The process ends at terminator block 516, when the client computer is deregistered and decoupled from the upper and lower tier server partitions. This deregistration (deregistering the ancillary locations of data in the different tiers in different servers) and decoupling of the client computer (from the different tiered server partitions) may be performed by a deregistration and decoupling mechanism that is located in any of the upper tier partition servers (in order to control the client computer's access to such servers).
As described herein, relational data can be partitioned, such that different components of the data are stored and maintained in different servers. If the relational data is organized into different hierarchies (e.g., as an inverted tree), then the top level (e.g., “employee names”) can be partitioned and stored into different servers, and lower levels (e.g., social security numbers, phone numbers, job titles, etc.) can also be partitioned and stored in different servers. The present invention allows a novel process for managing such relational data.
Utilizing the presently described invention, consider the following summary of the example described above for exemplary purposes. A group of employee names has been divided up into many units, with each unit being stored in a different server. A client may want to update or add a first employee name to a database. To do so, the client sends the first employee's name to a first server, which recognizes the employee's name as being that of an employee of Company A. Later, the client may want to add/update a second employee's information. However, the second employee's name may be in another server (which is different from the server that stored the first employee's name). In order for the client to locate where the second employee's name is located, a server partition manager has found all servers that store names of employees for Company A. This information has been passed back to the client, so the client knows where to send the information for the second employee.
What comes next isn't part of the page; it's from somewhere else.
According to hybrid DFT (HSE06), orthorhombic RuWO$_{5}$ in Pmma has a D(E) averaged from about 0.4 eV below to about 0.4 eV above E$_{F}$ of 0.127 states/eV per atom. At the DFT-PBEsol level, Hf2Au2In in P42/mnm shows a D(E) averaged from about 0.4 eV below to about 0.4 eV above E$_{F}$ of 0.545 states/eV per atom. At the DFT (r2SCAN) level, tetragonal Ta$_{2}$AlRh$_{5}$ in P4/mmm (distant dopant pair) shows a D(E) averaged from about 0.4 eV below to about 0.4 eV above E$_{F}$ of 0.331 states/eV per atom and an energy change ΔE on forming the pair from isolated defects of 0.794 eV. At the SOGGA11 level, tetragonal Hf$_{3}$Zr$_{2}$CN$_{4}$ in I4mm shows a D(E) averaged from about 0.4 eV below to about 0.4 eV above E$_{F}$ of 0.268 states/eV per atom. According to r2SCAN+D3(BJ), the neutral Ti vacancy (V$_{\mathrm{Ti}}$) (site 3 of 3) in trigonal Ti$_{2}$S$_{3}$ in P-31c (periodic cell with 40 atoms) has a D(E) averaged from about 0.4 eV below to about 0.4 eV above E$_{F}$ of 0.535 states/eV per atom. According to SG4, monoclinic Sr$_{2}$Ni$_{6}$Sn in C2/m has a D(E) averaged from about 0.4 eV below to about 0.4 eV above E$_{F}$ of 1.133 states/eV per atom. At the DFT (r2SCAN) level, Pt replacing Mo (Pt$_{\mathrm{Mo}}$) in orthorhombic TiMoSi in Pnma (1 in every 8 substituted) shows a D(E) averaged from about 0.4 eV below to about 0.4 eV above E$_{F}$ of 0.552 states/eV per atom. At the DFT (LDA) level, a neutral Ge vacancy (site 5 of 5) in SnGe5 in P-3m1 (36-atom cell) shows a D(E) averaged from about 0.4 eV below to about 0.4 eV above E$_{F}$ of 0.207 states/eV per atom. According to optB88-vdW, trigonal TiTa$_{2}$WN$_{4}$ in P3m1 has a D(E) averaged from about 0.4 eV below to about 0.4 eV above E$_{F}$ of 0.257 states/eV per atom. According to DFT (r2SCAN), a neutral Ca vacancy in CaNiSb2 in P4/nmm (32-atom cell) has a D(E) averaged from about 0.4 eV below to about 0.4 eV above E$_{F}$ of 0.543 states/eV per atom. At the DFT (r2SCAN) level, P replacing S (P$_{\mathrm{S}}$) (4-fold site) in hexagonal CuS (x_P = 5.56%) shows a D(E) averaged from about 0.4 eV below to about 0.4 eV above E$_{F}$ of 0.318 states/eV per atom. According to DFT-PBEsol, orthorhombic Mo$_{3}$Co$_{5}$ in Cmmm has a D(E) averaged from about 0.4 eV below to about 0.4 eV above E$_{F}$ of 1.041 states/eV per atom, a modulus of rigidity (Hill average) of 125.5 GPa, a polycrystalline Young's modulus (Hill) of 328.3 GPa, a largest normal-mode wavenumber at the simulation cell's Brillouin-zone center of 272.9 cm⁻¹, a Poisson's ratio (Voigt–Reuss–Hill average) of 0.307 and a polycrystalline P-wave velocity of 6.656 km/s. According to TM, Zr2FePt9 in P4/mmm (remark: not the ground state) has a D(E) averaged from about 0.4 eV below to about 0.4 eV above E$_{F}$ of 0.568 states/eV per atom, a spin polarization P close to the Fermi level of -24.66 % and a largest atomic spin magnetic moment of 3.440 μ_B. According to AM05, BaSnZnSb2 in Cc has a D(E) averaged from about 0.4 eV below to about 0.4 eV above E$_{F}$ of 0.139 states/eV per atom. At the BEEF-vdW level, Sb replacing Ge (Sb$_{\mathrm{Ge}}$) (site 1 of 3) in monoclinic Ge$_{5}$Te$_{6}$ in C2/m (1 in every 15 substituted) shows a D(E) averaged from about 0.4 eV below to about 0.4 eV above E$_{F}$ of 0.508 states/eV per atom. According to DFT-PBEsol, Re replacing Mn (Re$_{\mathrm{Mn}}$) in tetragonal LaMn$_{2}$GeSi in I4mm (1 in every 10 substituted) has a D(E) averaged from about 0.4 eV below to about 0.4 eV above E$_{F}$ of 0.675 states/eV per atom, a spin polarization P close to the Fermi level of -15.77 %, a net μ$_{spin}$ per cell of 16.92 μ_B and a largest atomic spin magnetic moment of 2.062 μ_B. According to HSE06+D3(BJ), triclinic SnPt$_{3}$S$_{5}$Te$_{3}$ in P1 has a D(E) averaged from about 0.4 eV below to about 0.4 eV above E$_{F}$ of 0.100 states/eV per atom. At the hybrid DFT (HSE06) level, a neutral Al-on-Fe antisite defect (Al$_{\mathrm{Fe}}$) in tetragonal LuFe$_{4}$Al$_{8}$ in I4/mmm (periodic cell with 26 atoms) shows a D(E) averaged from about 0.4 eV below to about 0.4 eV above E$_{F}$ of 0.299 states/eV per atom, a spin polarization P close to the Fermi level of -26.84 %, a net μ$_{spin}$ per cell of 14.73 μ_B and a largest atomic spin magnetic moment of 2.615 μ_B. According to DFT (r2SCAN), Nb substituting for Ti (site 4 of 8) in Ti8Al2C3N3 in P3m1 (4.17% Nb) has a D(E) averaged from about 0.4 eV below to about 0.4 eV above E$_{F}$ of 0.386 states/eV per atom. According to MS-B86bl, Si replacing Al (Si$_{\mathrm{Al}}$) in tetragonal NbPd$_{2}$Al in P4/mmm (1 in every 8 substituted) (remark: doubtful: the average over energy may be far from the value at the Fermi level itself, and can even change the other way) has a D(E) averaged from about 0.4 eV below to about 0.4 eV above E$_{F}$ of 0.605 states/eV per atom. According to DFT-PBEsol, cubic ScCo$_{2}$Sn in Fm-3m has a D(E) averaged from about 0.4 eV below to about 0.4 eV above E$_{F}$ of 0.550 states/eV per atom, a spin polarization P close to the Fermi level of 31.34 % and a largest atomic spin magnetic moment of 0.620 μ_B. As measured, it has an ordered moment of 0.55 μB (for Co, magnetization at 5 K). According to DFT-PBEsol, monoclinic Zr$_{4}$Ti$_{4}$CuAg$_{3}$ in Cm has a D(E) averaged from about 0.4 eV below to about 0.4 eV above E$_{F}$ of 0.855 states/eV per atom and an enthalpy of mixing ΔH$_{mix}$ from the I4mm end members ZrTiAg and ZrTiCu of 13.32 meV per atom. According to DFT (r2SCAN), Ca substituting for Ba in Ba2Ag3GaAl4 in C222 (1 in 6) has a D(E) averaged from about 0.4 eV below to about 0.4 eV above E$_{F}$ of 0.494 states/eV per atom. At the rev-vdW-DF2 level, hexagonal MgYPt$_{2}$P$_{2}$ in P6$_{3}$/mmc shows a D(E) averaged from about 0.4 eV below to about 0.4 eV above E$_{F}$ of 0.361 states/eV per atom.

This information also allows the client to know which servers need to be periodically polled for changes to the employee names.
Continuing with the example, a data relation manager, which is in one or more of the servers, also locates any data that is related to the employees' names (e.g., titles, phone numbers, social security numbers, etc.) The location of this related data is also sent to the client, so the client can update any changes to this related data.
As described above, to control how deep the client can look (i.e., how far down the tree he is authorized to look), a depth manager limits how deep the client can look at related data. Similarly, a duration and interval manager controls how often data changes are pushed onto the client, both for the primary (upper level) data as well as the related (lower level) data.
While the present invention has been particularly shown and described with reference to a preferred embodiment, it will be understood by those skilled in the art that various changes in form and detail may be made therein without departing from the spirit and scope of the invention. For example, while the present description has been directed to a preferred embodiment in which custom software applications are developed, the invention disclosed herein is equally applicable to the development and modification of application software. Furthermore, as used in the specification and the appended claims, the term “computer” or “system” or “computer system” or “computing device” includes any data processing system including, but not limited to, personal computers, servers, workstations, network computers, main frame computers, routers, switches, Personal Digital Assistants (PDA's), telephones, and any other system capable of processing, transmitting, receiving, capturing and/or storing data.